TS: Stop spying on us. I will call the police.
ErinT: Just a sub-question to the above: do you ever disagree on perfumes and how did this play out when you were writing the reviews?
LT: Yes. Domestic violence.
djsflynn: For either/both Dr Turin and Ms Sanchez: We've had just over a century of the 'modern perfume era' (which most agree began with 1882's Fougere Royale). It seems like much of that has been dominated by the larger brands and houses, compared to the relatively recent growth of smaller 'boutique' brands.
Do you believe the big players can surprise and delight us any more with truly 'different' perfumes, or do you consider the sharp end of the business will increasingly belong to smaller players who may be willing to take more risks and think a little outside the 'safety zone'?
LT: Everybody is doing niche lines these days, and that's where much of the creative action is. Talent will always find a way out, even if it's out of the can of some Lynx deodorant. But don't get your hopes up for as long as stuff like Light Blue sells well.
TS: Chanel recently showed it can be done.
ahtx: Folllowing up on Djsflynn's question, how do you feel about independent perfumers' ability to influence (or have their ideas co-opted/stolen) by mainstream commercial perfumery?
LT: Imitation is the sincerest form of flattery: just ask Marc Buxton and Bertrand Duchaufour, both relentlessly copied these days.
TS: I'm not exactly sure what makes a perfumer dependent or independent, but I would be thrilled if big firms picked up good ideas from little outfits. Good ideas should be spread around.

◆ **EXERCISE DETAILS**
Use the perfume discussion to answer these questions.
(a) Which 1882 perfume is said to mark the start of the "modern perfume era"?
(b) According to LT, what is everybody doing these days?
(c) Which two people does LT describe as "relentlessly copied these days"?

◆ **COLLECTED MATERIAL**
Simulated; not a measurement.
{"formula": "Ca5Au6Si4", "space_group": "Cm", "property": "relaxed structure and formation energy", "method": {"name": "r²SCAN", "program": "our DFT code", "known_error": "On alloys and other crystals with few anions or none in our tests, it missed measured formation enthalpies by 0.05 eV per atom and volumes by 1.5% on average. Its competing phases and elements may have used any of our builds. Put on one zero, their energies agreed within 0.13 meV per atom in nine of ten, but about one magnetic run in fifty ended in another state."}, "notes": ["A learned potential took the relaxation's first steps, and DFT finished it. No distortion of lower symmetry was looked for, except any that an order of spins or orbitals brings, so the crystal may be unstable against one.", "The values with spin–orbit coupling rest on a further run, with no atom moved. All the others leave it out. In our tests on six compounds, our DFT code and VASP differed by 0.01 eV per atom on average in the coupling's effect on the formation energy.", "The hull is built from a list of measured and predicted phases of these elements, in the same method. Most of those were relaxed by a learned potential and then loosely by DFT, which in a few left the potential's cell as it was.", "In our tests the cohesive energies of 22 transition metals missed by 0.4 eV per atom on average, and a compound carries its elements' errors in proportion.", "The states at the Fermi level are averaged over about 0.1 eV.", "A label such as Ca1 counts that element's sites, in the structure's order.", "The formation energy is relative to fcc Ca, fcc Au and diamond Si.", "Our list of phases has no other structure of this formula, so none was compared.", "The relaxed crystal is itself among the listed phases, one from the Materials Project."], "structure": {"cell": {"a": 10.519, "b": 4.455, "c": 26.51, "beta": 97.35}, "sites": [["Ca", "2a", 0, 0, 0], ["Ca", "2a", 0.0479, 0, 0.5141], ["Ca", "2a", 0.1965, 0, 0.3942], ["Ca", "2a", 0.2524, 0, 0.9168], ["Ca", "2a", 0.4052, 0, 0.7975], ["Ca", "2a", 0.4463, 0, 0.312], ["Ca", "2a", 0.6003, 0, 0.1979], ["Ca", "2a", 0.657, 0, 0.7188], ["Ca", "2a", 0.8012, 0, 0.5933], ["Ca", "2a", 0.8459, 0, 0.1144], ["Au", "2a", 0.0987, 0, 0.8047], ["Au", "2a", 0.1361, 0, 0.1185], ["Au", "2a", 0.143, 0, 0.6356], ["Au", "2a", 0.3129, 0, 0.032], ["Au", "2a", 0.3291, 0, 0.5068], ["Au", "2a", 0.4981, 0, 0.5988], ["Au", "2a", 0.5137, 0, 0.4256], ["Au", "2a", 0.5443, 0, 0.9204], ["Au", "2a", 0.7365, 0, 0.3151], ["Au", "2a", 0.7411, 0, 0.838], ["Au", "2a", 0.9141, 0, 0.2281], ["Au", "2a", 0.9387, 0, 0.7088], ["Si", "2a", 0.1526, 0, 0.274], ["Si", "2a", 0.2966, 0, 0.2036], ["Si", "2a", 0.3678, 0, 0.6769], ["Si", "2a", 0.5521, 0, 0.0772], ["Si", "2a", 0.6965, 0, 0.0061], ["Si", "2a", 0.7516, 0, 0.47], ["Si", "2a", 0.8962, 0, 0.4004], ["Si", "2a", 0.9616, 0, 0.8831]], "relaxed_in": "r²SCAN", "before_relaxation": {"source": "a calculated one from the Materials Project", "space_group": "Cm", "cell": {"a": 10.53, "b": 4.458, "c": 26.522, "beta": 97.38}, "sites": [["Ca", "2a", 0, 0, 0], ["Ca", "2a", 0.0449, 0, 0.5148], ["Ca", "2a", 0.1958, 0, 0.3946], ["Ca", "2a", 0.2506, 0, 0.9167], ["Ca", "2a", 0.4014, 0, 0.7978], ["Ca", "2a", 0.4466, 0, 0.3124], ["Ca", "2a", 0.6015, 0, 0.1981], ["Ca", "2a", 0.6524, 0, 0.7193], ["Ca", "2a", 0.7968, 0, 0.5937], ["Ca", "2a", 0.8468, 0, 0.1145], ["Au", "2a", 0.0949, 0, 0.8052], ["Au", "2a", 0.1367, 0, 0.1186], ["Au", "2a", 0.1388, 0, 0.6361], ["Au", "2a", 0.3135, 0, 0.0318], ["Au", "2a", 0.326, 0, 0.5071], ["Au", "2a", 0.4938, 0, 0.5994], ["Au", "2a", 0.5127, 0, 0.4261], ["Au", "2a", 0.5422, 0, 0.9206], ["Au", "2a", 0.7369, 0, 0.3155], ["Au", "2a", 0.7384, 0, 0.8379], ["Au", "2a", 0.9153, 0, 0.2284], ["Au", "2a", 0.9341, 0, 0.7091], ["Si", "2a", 0.1531, 0, 0.2742], ["Si", "2a", 0.2975, 0, 0.2039], ["Si", "2a", 0.3632, 0, 0.6772], ["Si", "2a", 0.5529, 0, 0.0773], ["Si", "2a", 0.6968, 0, 0.0061], ["Si", "2a", 0.7497, 0, 0.4705], ["Si", "2a", 0.8956, 0, 0.401], ["Si", "2a", 0.9592, 0, 0.8831]]}}, "values": {"formation_energy_eV_per_atom": -0.751, "energy_above_hull_meV_per_atom": 5, "cohesive_energy_eV_per_atom": 4.06, "band_gap_eV": 0.0, "states_at_fermi_level_per_eV_per_atom": 0.38, "unenhanced_sommerfeld_coefficient_mJ_per_K2_per_mol_of_atoms": 0.9, "density_g_per_cm3": 8.06, "volume_Å3_per_atom": 20.54, "magnetic_order": "none", "formation_energy_with_spin_orbit_eV_per_atom": -0.77, "band_gap_with_spin_orbit_eV": 0.0, "states_at_fermi_level_with_spin_orbit_per_eV_per_atom": 0.36, "dimensions_of_bonding": 3, "is_polar": true, "nearest_neighbours_Å": {"Au–Si": 2.46, "Si–Si": 2.54, "Ca–Au": 2.99, "Ca–Si": 3.01}, "neighbours": {"Ca1, Ca3 and Ca7": "6 Si at 3.01 to 3.22 Å, 6 Au at 3.12 to 3.33 Å and 2 Ca at 3.61 to 3.72 Å", "Ca2": "8 Au at 2.99 to 3.25 Å, 4 Si (1 at 3.19, 1 at 3.22 and 2 at 3.40 Å) and 2 Ca at 3.54 and 3.72 Å", "Ca4": "7 Au at 3.04 to 3.19 Å, 5 Si (1 at 3.07, 2 at 3.33 and 2 at 3.36 Å) and 2 Ca at 3.66 and 3.72 Å", "Ca5 and Ca8": "9 Au at 3.01 to 3.56 Å, 3 Si at 3.10 to 3.43 Å and 4 Ca at 3.57 to 3.84 Å", "Ca6 and Ca10": "6 Au at 3.00 to 3.15 Å, 6 Si at 3.09 to 3.35 Å and 2 Ca at 3.61 to 3.62 Å", "Ca9": "8 Au at 3.03 to 3.24 Å, 3 Si (2 at 3.16 and 1 at 3.24 Å) and 1 Ca at 3.54 Å", "Au1 and Au6": "1 Si at 2.63 to 2.68 Å, 3 Au at 2.76 to 2.86 Å and 6 Ca at 3.01 to 3.40 Å", "Au2, Au4, Au7, Au9 and Au11": "3 Si at 2.59 to 2.64 Å, 6 Ca at 3.00 to 3.33 Å and 1 Au at 3.08 to 3.15 Å", "Au3": "1 Si at 2.48 Å, 3 Au (2 at 2.80 and 1 at 3.08 Å) and 5 Ca (2 at 3.08, 2 at 3.13 and 1 at 3.25 Å)", "Au5 and Au12": "2 Si at 2.46 to 2.53 Å (124 to 129° apart), 2 Au at 2.83 to 3.08 Å and 6 Ca at 2.99 to 3.29 Å", "Au8": "3 Si (2 at 2.55 and 1 at 2.61 Å), 6 Ca at 3.06 to 3.40 Å and 1 Au at 3.20 Å", "Au10": "1 Si at 2.47 Å, 3 Au (2 at 2.76 and 1 at 3.20 Å) and 6 Ca (5 at 3.05 to 3.17 and 1 at 3.56 Å)", "Si1, Si2, Si4, Si5 and Si7": "1 Si at 2.54 to 2.57 Å, 3 Au at 2.59 to 2.64 Å and 6 Ca at 3.01 to 3.36 Å", "Si3": "4 Au (2 at 2.46, 1 at 2.48 and 1 at 2.63 Å) and 6 Ca at 3.10 to 3.43 Å", "Si6": "3 Au (2 at 2.53 and 1 at 2.63 Å), 1 Si at 2.54 Å and 6 Ca at 3.01 to 3.40 Å", "Si8": "4 Au (1 at 2.47, 2 at 2.55 and 1 at 2.68 Å) and 6 Ca (2 at 3.07, 2 at 3.18 and 2 at 3.33 Å)"}, "lowest_mixture_of_other_formulas": [{"formula": "Ca4Au5Si3", "space_group": "Cm", "share_of_atoms": 0.8, "formation_energy_eV_per_atom": -0.759, "structure_is_by_analogy": true}, {"formula": "CaAuSi", "space_group": "Imm2", "share_of_atoms": 0.2, "formation_energy_eV_per_atom": -0.744, "structure_is_from": "OQMD"}], "energy_above_that_mixture_meV_per_atom": 5}, "notes_on_the_results": {"notes": ["No lower state came from starting with parallel spins."]}, "run_times": {"relaxation_and_ground_state": ["The learned potential PET-MAD, first guess at the structure, which DFT may not use (30 atoms): 13 s on 4 vCPUs (Intel Xeon).", "Our DFT code, r²SCAN single point, 5 runs (30 atoms): from 27 s (60 k-points, light settings) to 97 s (150 k-points) on 16 vCPUs (Intel Xeon), summing to 5.3 min.", "Our DFT code, r²SCAN relaxation (30 atoms, 80 k-points, 5 steps): 2.1 min on 16 vCPUs (Intel Xeon).", "Our DFT code, r²SCAN single point with band energies (30 atoms, 80 k-points, bands at 132 k-points): 2.9 min on 16 vCPUs (Intel Xeon).", "Our DFT code, r²SCAN single point with density of states (30 atoms, 49 k-points, 392-point k-mesh for the density of states): 2.2 min on 16 vCPUs (Intel Xeon).", "Our DFT code, r²SCAN+SOC single point with density of states (30 atoms, 49 k-points, 392-point k-mesh for the density of states): 5.3 min on 16 vCPUs (Intel Xeon).", "Together these used 4.8 vCPU-hours."]}}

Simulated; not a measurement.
{"formula": "Ca3CuRhO6", "space_group": "C2/c", "property": "electronic permittivity and Born charges", "method": {"name": "HSE06 perturbation theory, with the ions held, on the structure from r²SCAN, in its magnetic order", "program": "dft", "known_error": "In our tests of HSE06 on 15 magnetic insulators, beside four in which it gave no value or didn't finish, the electronic permittivity was typically 6% from the measured one, and no crystal's mean error was much over 10%, except in two compounds of Eu, whose values were 20 and 51% too high, but no tested crystal had a moment on a 4d or 5d metal."}, "notes": ["The indices and the reflectance, at normal incidence, hold well below the gap and above the vibrations, and the polarisability is by Clausius and Mossotti's relation. A single permittivity is a mean over directions, and the single index and the reflectance follow from the mean electronic permittivity. The principal indices are listed lowest first, and the birefringence is their spread.", "Tensors have x along a and y in the plane of a and b, and a Born tensor is that of the atom at its site's listed position, with a row for each direction of the field. An element's sites are numbered in the structure's order.", "The structure's stability wasn't tested in HSE06.", "The remaining notes are on the crystal's structure and ground state.", "r²SCAN binds monovalent Cu in oxides too weakly against divalent Cu and the metal, by about 0.1 eV for each Cu atom in our test against measurement. So it makes Cu₂O unstable against CuO and Cu, though the real one is stable.", "r²SCAN can choose the wrong magnetic order, or give one to a crystal that really has none."], "caution": "Some of these results are doubtful; see the notes after them.", "values": {"electronic_permittivity": 4.77, "refractive_index": 2.18, "principal_refractive_indices": [2.027, 2.206, 2.307], "birefringence": 0.28, "reflectance_below_the_gap": 0.138, "electronic_polarisability_Å3_per_formula_unit": 17.7, "electronic_permittivity_tensor": [[5.01, 0, 0.53], [0, 4.87, 0], [0.53, 0, 4.42]], "born_charges_e": [{"site": "Ca1", "mean": 2.74, "tensor": [[3.1, 0, -0.29], [0, 2.68, 0], [-0.18, 0, 2.42]]}, {"site": "Ca2", "mean": 2.57, "tensor": [[2.14, 0.01, -0.19], [0.24, 2.78, 0.51], [-0.2, 0.13, 2.78]]}, {"site": "Cu", "mean": 1.72, "tensor": [[2.54, 0, 0.82], [0, 0.6, 0], [0.74, 0, 2.01]]}, {"site": "Rh", "mean": 3.73, "tensor": [[4.48, -0.25, 0.71], [-0.04, 4.39, 0.34], [0.94, 0.23, 2.33]]}, {"site": "O1", "mean": -2.26, "tensor": [[-3.01, 0.74, 0.09], [0.65, -1.87, -0.21], [-0.11, -0.18, -1.9]]}, {"site": "O2", "mean": -2.33, "tensor": [[-2.24, -0.65, -0.19], [-0.75, -3.13, -0.3], [-0.26, -0.51, -1.61]]}, {"site": "O3", "mean": -2.08, "tensor": [[-1.96, 0.35, -0.32], [-0.01, -1.61, 0.58], [-0.18, 0.53, -2.66]]}]}, "structure": {"cell": {"a": 8.927, "b": 9.236, "c": 6.451, "beta": 90.76}, "sites": [["Ca", "4e", 0, 0.1015, 0.25], ["Ca", "8f", 0.1891, 0.4242, 0.3769], ["Cu", "4e", 0, 0.688, 0.25], ["Rh", "4c", 0.25, 0.25, 0], ["O", "8f", 0.0538, 0.3461, 0.0433], ["O", "8f", 0.142, 0.0686, 0.9337], ["O", "8f", 0.2153, 0.3171, 0.7051]], "relaxed_in": "r²SCAN", "starting_structure": "a measured one from the Crystallography Open Database"}, "ground_state": {"method": "r²SCAN", "program": "dft", "energy_above_hull_meV_per_atom": 20, "magnetic_order": "ferrimagnetic"}, "notes_on_the_results": {"notes": ["Where the gap without exact exchange is narrow or closed, as it is here, HSE06's electronic permittivity can be far off.", "The remaining notes are on the crystal's structure and ground state.", "Without a U, the gap in r²SCAN of a compound with moments on an open d shell can be several times too narrow.", "The ground state leaves out spin–orbit coupling, which is strong on Rh, and can change or remove the moments, and with them the order and any gap."]}, "run_times": {"this_property": ["HSE06 single point (22 atoms, 32 k-points, spin-polarised): 88 s on 16 vCPUs (AMD EPYC).", "HSE06 DFPT permittivity and Born charges with their ground state, with its SCF unconverged (22 atoms, 32 k-points, spin-polarised): 66 s on 32 vCPUs (AMD EPYC).", "HSE06 DFPT permittivity and Born charges with their ground state (22 atoms, 32 k-points, spin-polarised): 67 min on 32 vCPUs (AMD EPYC).", "Together these used 37 vCPU-hours."]}}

◆ **RESULT OF THE TASK**
(a) Fougere Royale
(b) Niche lines
(c) Marc Buxton and Bertrand Duchaufour